Taylor replaces Yarbray, who was let go after nine seasons. He led the Clippers to two state titles, including the program’s only undefeated state championship campaign in 2011-12, and four District 1 crowns, winning a shade over 80 percent of his games.

Even that, though, wasn’t enough to satisfy some of the notoriously lofty demands around the program. Though Baughn and Moore offered no specific reasons for Yarbray’s contract not being renewed, they expressed gratitude for his service, the duration of which falls roughly in line with his three most immediate predecessors.

“Larry Yarbray spent a significant number of years coaching basketball here at Chester, and I applaud that,” Baughn said. “We thank him. … Nine years is a very, very, very good amount of time as a basketball coach in Chester. We’re appreciative of his service.”

Baughn offered no comment on protests orchestrated in recent weeks by Dr. Horace Strand for more information regarding Yarbray’s dismissal. Instead of harping on the past, he and Moore chose to focus on the future of how Taylor would be evaluated in his job.

One job that Moore said is vital for Taylor dovetails with his position in the community and in the school: The need to engage Chester youth to ward off outside intrusions from private schools seeking to poach talent reared in what Moore regards as “Mecca” for Southeastern PA hoops. Derrick Jones Jr., of the Phoenix Suns by way of Archbishop Carroll, is but one recent leading example.

“The difference now is that we’ve got to be in the gyms,” Moore said. “No longer do you have the kid growing up on Kerlin Street saying, ‘I’m putting on the Orange and Black right away.’ They’re growing up, they’re going to Biddy (League) and they may want that, but when you have a coach say (something like a private school), they’re doing that. They’re in our gyms, they’re in our community centers, so now we have to have the same presence as a coach.

“We can’t just expect kids to come here to Chester High School. That’s no longer the case anymore. So when you say recruit, we have to recruit our own guys to stay in, because that’s what the outside coaches are doing.”

That evolving dynamic also fundamentally alters the expectations. When Baughn was on the Clippers’ bench, he didn’t have the encroaching worry of private and Catholic League schools constantly at his doorstep as much as other public schools in Delco who were an address change away from acquiring a star player. The ability of Class 5A teams like Carroll and Archbishop Wood to draw players from all over Southeastern Pennsylvania enhances their ability to compete for state titles, a luxury Chester is denied.

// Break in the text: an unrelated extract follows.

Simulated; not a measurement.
{"formula": "Sc2HfS5", "space_group": "Cmcm", "property": "Seebeck coefficient against doping and temperature", "of": {"carriers": "electrons"}, "method": {"name": "Boltzmann equation at a constant relaxation time, on HSE06's bands with spin–orbit coupling, as our own script fitted them to its levels and r²SCAN's", "program": "The DFT code and BoltzTraP2 26.3.1", "known_error": "In our only tests with gaps over 1 eV in r²SCAN, on three oxides and TiCoSb, whose gaps reach 2.2 eV, it fell short of all 14 measured coefficients, typically by a third."}, "notes": ["BoltzTraP2 interpolated the bands from 199 k-points that symmetry leaves distinct, and misses further points near the edges by about 3 meV.", "Each mass is that of one parabolic band with as many electrons and the same conductivity or Seebeck coefficient.", "The values without an axis are for grains of all orientations side by side.", "While one sign of carrier conducts, the coefficient depends on how the relaxation time changes with energy, and not on its length. The second set of values has scattering in proportion to the density of states, which in doped crystals missed measurements by more, nearly always falling short, and sometimes had the wrong sign.", "Doping only moves the Fermi level in the static crystal's bands, which is crude at 10²¹ per cm³. Phonon drag and polarons are left out, and whether the crystal can be so doped or so heated isn't calculated.", "The remaining notes are on the crystal's structure and ground state.", "The gap in r²SCAN is typically 20 to 30% too narrow, by our tests."], "values": {"net_doping_per_cm3": [1e+18, 1e+19, 1e+20, 1e+21], "seebeck_coefficient_microvolt_per_K": {"300 K": [-517, -321, -144, -78], "600 K": [-646, -448, -262, -133], "900 K": [-729, -531, -338, -171]}, "seebeck_coefficient_with_scattering_by_density_of_states_microvolt_per_K": {"300 K": [-453, -257, -77, -5], "600 K": [-550, -353, -162, -37], "900 K": [-622, -425, -231, -78]}, "seebeck_coefficient_by_axis_microvolt_per_K": {"a": {"300 K": [-516, -320, -144, -80], "600 K": [-648, -451, -264, -131], "900 K": [-728, -530, -337, -167]}, "b": {"300 K": [-528, -332, -155, -73], "600 K": [-651, -454, -265, -126], "900 K": [-727, -529, -335, -165]}, "c": {"300 K": [-502, -306, -123, -82], "600 K": [-629, -432, -248, -156], "900 K": [-734, -536, -346, -195]}}, "conductivity_over_relaxation_time_1e18_per_ohm_m_s": {"300 K": [0.033, 0.32, 2.8, 15], "600 K": [0.022, 0.22, 2.0, 15], "900 K": [0.017, 0.17, 1.6, 13]}, "conductivity_over_relaxation_time_by_axis_1e18_per_ohm_m_s": {"a": {"300 K": [0.046, 0.45, 3.9, 22], "600 K": [0.031, 0.31, 2.9, 21], "900 K": [0.024, 0.23, 2.3, 19]}, "b": {"300 K": [0.032, 0.32, 2.9, 17], "600 K": [0.023, 0.23, 2.2, 16], "900 K": [0.018, 0.18, 1.7, 14]}, "c": {"300 K": [0.021, 0.21, 1.7, 5.7], "600 K": [0.012, 0.12, 1.1, 6.9], "900 K": [0.0089, 0.089, 0.86, 7.2]}}, "fermi_level_above_the_conduction_band_bottom_eV": {"300 K": [-0.09, -0.03, 0.04, 0.18], "600 K": [-0.26, -0.14, -0.01, 0.15], "900 K": [-0.46, -0.28, -0.1, 0.12]}, "conductivity_mass_in_electron_masses": {"300 K": [0.86, 0.87, 0.99, 1.9], "600 K": [1.3, 1.3, 1.4, 1.9], "900 K": [1.7, 1.7, 1.7, 2.1]}, "seebeck_mass_in_electron_masses": {"300 K": [1.2, 1.2, 1.2, 2.7], "600 K": [1.6, 1.6, 1.7, 2.6], "900 K": [2.1, 2.1, 2.1, 2.5]}, "highest_power_factor_over_relaxation_time_1e10_W_per_m_K2_s": {"300 K": 9.0, "600 K": 26, "900 K": 40}, "doping_at_that_power_factor_per_cm3": {"300 K": 1e+21, "600 K": 1e+21, "900 K": 1e+21}, "seebeck_coefficient_at_that_power_factor_microvolt_per_K": {"300 K": -78, "600 K": -133, "900 K": -171}, "with_a_coefficient_of_at_least_100_microvolt_per_K": {"highest_power_factor_over_relaxation_time_1e10_W_per_m_K2_s": {"300 K": 5.9}, "doping_at_that_power_factor_per_cm3": {"300 K": 9e+19}, "seebeck_coefficient_at_that_power_factor_microvolt_per_K": {"300 K": -149}}, "gap_of_these_bands_eV": 2.35}, "structure": {"cell": {"a": 5.012, "b": 12.272, "c": 12.311}, "sites": [["Sc", "8f", 0, 0.1458, 0.0545], ["Hf", "4c", 0, 0.7997, 0.25], ["S", "4c", 0, 0.2482, 0.25], ["S", "8f", 0, 0.0474, 0.6216], ["S", "8f", 0, 0.3186, 0.5742]], "relaxed_in": "r²SCAN", "starting_structure": "a calculated one from the Alexandria database"}, "ground_state": {"method": "r²SCAN", "program": "dft", "energy_above_hull_meV_per_atom": 76, "magnetic_order": "none"}, "notes_on_the_results": {"notes": ["The bands are r²SCAN's, corrected by a fit to HSE06's own levels at 36 k-points. Near the edges the fit misses a point that is left out of it by about 8 meV, on average.", "The bands have a gap of 2.35 eV, against a gap of 1.75 eV in r²SCAN with spin–orbit coupling.", "Within 0.3 eV of their bottom, the conduction bands have minima at a point near k = (0.13, 0.99, 0) (2 valleys), at a point near k = (0.15, 0.99, 0.5) (one valley, 0.18 eV higher) and at the zone-boundary point k = (0.5, 0.5, 0) (2 valleys, 0.24 eV higher). Here k is in the reciprocal axes of the conventional cell. Valleys with a barrier of under 15 meV between them count as one.", "The highest power factor is sought among the dopings of 10¹⁷ to 10²¹ per cm³ that give the coefficient the carriers' own sign, and leave the Fermi level within 0.5 eV of the gap. At 300, 600 and 900 K it is still rising at one of those limits. At 300 K its coefficient is under 100 μV/K in size, so the carriers' own conduction of heat would leave a poor thermoelectric."]}, "run_times": {"this_property": ["r²SCAN+SOC single point with band energies, 7 runs (16 atoms, 24 k-points): from 15 s (bands at 8 k-points) to 77 s (bands at 55 k-points) on 16 vCPUs (Intel Xeon), summing to 5.3 min.", "Gaussian-process model of a hybrid's correction to the bands, 3 runs: 3 to 4 s each on 4 vCPUs (Intel Xeon), summing to 10 s.", "HSE06+SOC single point with band energies, 3 runs (16 atoms, 12 k-points, light settings): from 2.0 min (bands at 9 k-points) to 2.9 min (bands at 12 k-points) on 32 vCPUs (Intel Xeon), summing to 7.0 min.", "BoltzTraP2, band interpolation and Boltzmann transport (16 atoms, 14 bands, 199 irreducible k-points): 6 s on 4 vCPUs (Intel Xeon).", "BoltzTraP2, band interpolation and search for valleys (16 atoms, 14 bands, 199 irreducible k-points): 4 s on 4 vCPUs (Intel Xeon).", "Together these used 5.1 vCPU-hours."]}}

Taylor’s familiarity with Chester means that us-against-the-world proposition also isn’t novel. But it’s an exhilarating prospect for a new coach to rally his team around, one that has always heightened the sweetness of Chester’s myriad triumphs to a degree unmatched in the state.

“That’s the beauty of it,” Taylor said. “All of our success has come with kids from the city of Chester, instead of from the outside. Right here in the city of Chester, there’s a lot of talent. And every year, we come out and win. Yeah you’ll have down years, but still in the end, we’ve exceeded all expectations with the kids from our city.”